The new ways of bribing officials include offering shares in companies, large discounts on houses and cars, and gambling.

The rules say officials who return bribes before they or related people are investigated will not face corruption charges, but did not indicate whether or not they could face other disciplinary measures.

The government has struggled for decades to fight widespread corruption, which Chinese leaders have said could undermine Communist Party rule.

China has in recent years convicted dozens of high-level officials, including the recent death sentence of the former head of China’s food and drug administration.

The China Daily newspaper said the new legal interpretation backs up a May regulation issued by the Communist Party’s discipline organ, which offered leniency to corrupt officials who confess their crimes.

The newspaper quoted the deputy secretary in charge of party discipline as saying, despite the offer, only a small number of officials have confessed. The paper said the official warned that China needs a better legal system to fight corruption.

Yet as this article in The Wall Street Journal points out, there is a cultural loophole that seems to limit prosecutions to the officials who are recipients of bribes but exempts people who offer or pay bribes from prosecution:

…what is less certain is China’s commitment to addressing the possibly more-widespread practice of offering bribes, not just the high-profile government officials who take them….

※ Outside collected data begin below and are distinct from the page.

Estimated by a model fitted to DFT

formula & space group & case & method & remark & result \\
\hline
germanium & - & Se at a site normally held by Ge next to an extra O atom between lattice sites & ML-estimated HSE06 & - & charge-conserving binding energy for Se_Ge(+2) + O_i(0) → Se_Ge–O_i(+2) 0.25 eV \\
β-Si3N4 & - & nearest-neighbor pair of zinc in place of one silicon atom and substitutional niobium on the silicon sublattice & surrogate HSE06 & - & binding energy (positive if they attract) (Nb_Si(+1) + Zn_Si(-2) → Nb_Si–Zn_Si(-1)) 1.55 eV \\
β-Ga2O3 & - & nearest-neighbor pair of Ca in place of one Ga atom and an As_O substitution & ML-predicted HSE06 & shallow levels aren't counted & position of the 0/-1 level above the VBM 2.9 eV \\
C & - & Au(i)^0, diamond-cubic & surrogate r2SCAN & - & long-range migration barrier 1.22 eV \\
monoclinic HfO2 & P21/c & P on O's site next to Ti on Hf's site & ML-predicted HSE06 & - & complex binding energy for total charge +3 1.45 eV \\
bixbyite In2O3 & - & N_int carrying total charge +1 & surrogate HSE06 & - & activation energy for migration 2.13 eV \\
sinoite (Si2N2O) & - & complex of beryllium on the silicon site and copper at a silicon site & ML-estimated HSE06 & - & binding energy evaluated at the valence band's top 1.09 eV \\
zinc-blende BN & - & S in place of one N atom beside a F_N substitution & ML-predicted HSE06 & shallow levels aren't counted & E(+2/+1) − E_VBM 2.75 eV \\
MgO & Fm-3m & Na_Mg-Nb_Mg complex & ML-predicted HSE06 & - & binding energy (positive if they attract) (Fermi level at mid-gap) 0.87 eV \\
wurtzite AlN & P63mc & Be at a site normally held by Al in the first coordination shell of the Ta_Al substitutional defect & ML-predicted HSE06 & - & reaction energy gain for Be_Al(-1) + Ta_Al(0) → Be_Al–Ta_Al(-1) 0.22 eV \\
m-ZrO2 & - & P on O's site next to Ti on Zr's site & ML-estimated HSE06 & - & binding energy associated with P_O(-1) + Ti_Zr(0) → P_O–Ti_Zr(-1) 0.64 eV \\
3C-SiC & - & +1 state of Sn on C moving with a neighbouring V_C & surrogate r2SCAN & - & hopping barrier for long-range diffusion 5.65 eV \\
wurtzite GaN & P63mc & extra Li atom between lattice sites paired with Cl on the N sublattice at nearest-neighbour distance & ML-predicted HSE06 & - & equilibrium binding energy at the conduction band's bottom 0.22 eV \\
cubic Y2O3 & Ia-3 & F_O-Li_i complex & ML-estimated HSE06 & - & Fermi-level-dependent binding energy at the conduction band's bottom 0.13 eV \\
cuprite Cu2O & - & Li at an interstitial site as a nearest neighbour of a single Cu vacancy & ML-HSE06 & - & binding energy (positive if they attract) (v_Cu(-1) + Li_i(+1) → v_Cu–Li_i(0)) 1.92 eV \\
zinc-blende GaAs & F-43m & nearest-neighbor pair of a Ni_i interstitial and a Si_As substitution & ML-predicted HSE06 & - & binding energy in the neutral charge state 0.79 eV \\
α-quartz SiO2 & - & 1NN complex of the V_Si defect with interstitial Na & estimated HSE06 & - & Fermi-level-dependent binding energy at the conduction band's bottom 3.38 eV \\
antiferrodistortive SrTiO3 & - & one Sc atom in place of a host Sr atom and substitutional Mo on the Sr site side by side & estimated HSE06 & shallow levels aren't counted & transition level below conduction band (+3/+2) 0.9 eV \\
rutile TiO2 & P42/mnm & W on Ti's site next to interstitial O & ML-HSE06 & shallow levels aren't counted & -2/-3 level relative to the VBM 3.34 eV \\
θ-Al2O3 & - & substitutional Nb on the Al sublattice diffusing with a Al vacancy in charge state -1 & ML-predicted r2SCAN & - & long-range migration barrier 2.83 eV \\
Si & - & Pt interstitial [+2], diamond-cubic & surrogate r2SCAN & - & activation energy for migration 0.73 eV \\
zircon, ZrSiO4 & - & substitutional Na on the Zr sublattice paired with a S atom occupying an O site & ML-estimated HSE06 & shallow levels aren't counted & transition level for +1/-1 relative to the VBM 2.11 eV \\
zinc-blende AlAs & - & one Fe atom in place of a host Al atom adjacent to a single In atom replacing Al & ML-HSE06 & - & energy released by the reaction Fe_Al(+1) + In_Al(0) → Fe_Al–In_Al(+1) 0.04 eV \\
rhombohedral LaAlO3 & R-3c & Fe_La-Si_La pair & surrogate HSE06 & - & pair binding energy (Fe_La(-1) + Si_La(+1) → Fe_La–Si_La(0)) 0.58 eV \\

As a policy, the Chinese prosecution — they normally don’t go after the people who bribe. It’s been very consistent,’ says Fu Hualing, an associate professor on the faculty of law at the University of Hong Kong. ‘It doesn’t matter if it’s the lawyers bribing the judges or the companies bribing the officials.’

Dr. Fu says bribery is a part of Chinese society and that the public and the government look at those who bribe with more sympathy than the government officials who accept bribes. ‘If you talk to people on the street, they will think that it’s the government officials who should be prosecuted, not the people who bribe,’ Dr. Fu says.

One is not quite sure what to make of this. On the one hand, it is obviously difficult to enforce an ethical standard on one side of an activity but not the other. On the other hand, in a society in which bribery is so common, the line between bribery and extortion is muddy indeed.

China is an amazing country, though, and if their initial instinct was to blame the West for making things up as a form of trade protection, more recent indications are that the Chinese authorities know that they have a problem.

In China, when the authorities focus on a problem, they usually make swift progress. One thing is certain: the world will be watching.